Programming with dplyr: Renaming a column with variable using glue syntax


I've read through Programming with dplyr and understand that rename() and select() use tidy selection. I'm trying to combine this with the glue syntax to create a custom function using the new double curly syntax (rlang v0.4.0), however I'm getting extra quotation marks:

library(dplyr)
#> 
#> Attaching package: 'dplyr'
#> The following objects are masked from 'package:stats':
#> 
#>     filter, lag
#> The following objects are masked from 'package:base':
#> 
#>     intersect, setdiff, setequal, union

sel_var = "homeworld"

# Attempt at using (newer) double curly syntax:
starwars %>% 
  select("{{sel_var}}_old" := {{ sel_var }})
#> # A tibble: 87 x 1
#>    `"homeworld"_old`
#>    <chr>            
#>  1 Tatooine               
#> # ... with 77 more rows

# Working, but uglier (and older) bang bang syntax:
starwars %>% 
  select(!!sym(paste0(sel_var, "_old")) := {{ sel_var }})
#> # A tibble: 87 x 1
#>    homeworld_old
#>    <chr>        
#>  1 Tatooine          
#> # ... with 77 more rows

Created on 2021-02-16 by the reprex package (v0.3.0)
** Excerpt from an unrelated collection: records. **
| crystal | space group | system | theory | result | experiment |
|---|---|---|---|---|---|
| cubic CrLi6H8 | Fm-3m | - | r2SCAN | maximum magnetic moment on an individual atom 2.62 μB; net magnetization 0.35 T; abs(P(EF)) 100 %; min(E_non-FM) − EFM 39 meV per magnetic atom | - |
| tetragonal GaZnTi2 | P4/mmm | - | r2SCAN | magnetic moment per atom 0.00 Bohr magnetons per atom | - |
| orthorhombic CaCl2 | Pnnm | - | r2SCAN | crystal density 2.19 g/cc; energy above the convex hull of competing phases -252 meV atom⁻¹; E_coh per atom 4.30 eV per atom | density = 2.15 g/cm³ (hydrophilite), cohesive energy = 296 kcal/mol |
| monoclinic AlFe4Ge (31-2) surface | C2/m | - | r2SCAN | surface energy per unit area 1.62 J/m² | - |
| orthorhombic CoTi5 (130) surface | Cmcm | spin polarisation off | r2SCAN | surface energy per unit area 2.10 J/m² | - |
| monoclinic AlGaO3 | - | - | AFQMC on the volume (against r²SCAN) | relative change in cell volume on going from DFT to auxiliary-field QMC 0.6 % | - |
| tetragonal AgNaF4 (111) surface | I4/mcm | - | r2SCAN | surface energy per unit area 0.41 J/m² | - |
| Ni2TaGa | Fm-3m | (111) surface, no spin | r2SCAN | work function Φ 4.88 eV | - |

How can I avoid the extra quotations marks in `"homeworld"_old` using the double curly {{ }} and glue := syntax? This is shown to work for summarise("mean_{{expr}}" := mean({{ expr }}), ...) in a function here.


Solution

  • The {{ operator inside the glue mechanism works at the level of expressions, not strings. When an expression contains a string, the quotes (") are also a part of that same expression, which is why you see them in the output. If you convert your string to a variable name, everything should work as expected:

    sel_var <- as.name("homeworld")
    
    starwars %>% 
      select("{{sel_var}}_old" := {{ sel_var }})
    # # A tibble: 87 x 1
    #    homeworld_old
    #    <chr>        
    #  1 Tatooine     
    #  2 Tatooine     
    # ...
    

    NOTE that the summarise("mean_{{expr}}" := mean({{ expr }}), ...) example you linked has the same property. For example, here's one of the functions defined in that vignette:

    my_summarise5 <- function(data, mean_var, sd_var) {
      data %>% 
        summarise(
          "mean_{{mean_var}}" := mean({{ mean_var }}), 
          "sd_{{sd_var}}" := mean({{ sd_var }})
        )
    }
    

    Everything works as expected when you pass variable names to the function:

    my_summarise5( mtcars, mpg, mpg )
    #   mean_mpg   sd_mpg
    # 1 20.09062 20.09062
    

    However, passing strings will include " in the output, as in your case:

    my_summarise5( mtcars, "mpg", "mpg" )
    #   mean_"mpg" sd_"mpg"
    # 1         NA       NA
    # Warning messages:
    # 1: In mean.default(~"mpg") :
    #   argument is not numeric or logical: returning NA
    # 2: In mean.default(~"mpg") :
    #   argument is not numeric or logical: returning NA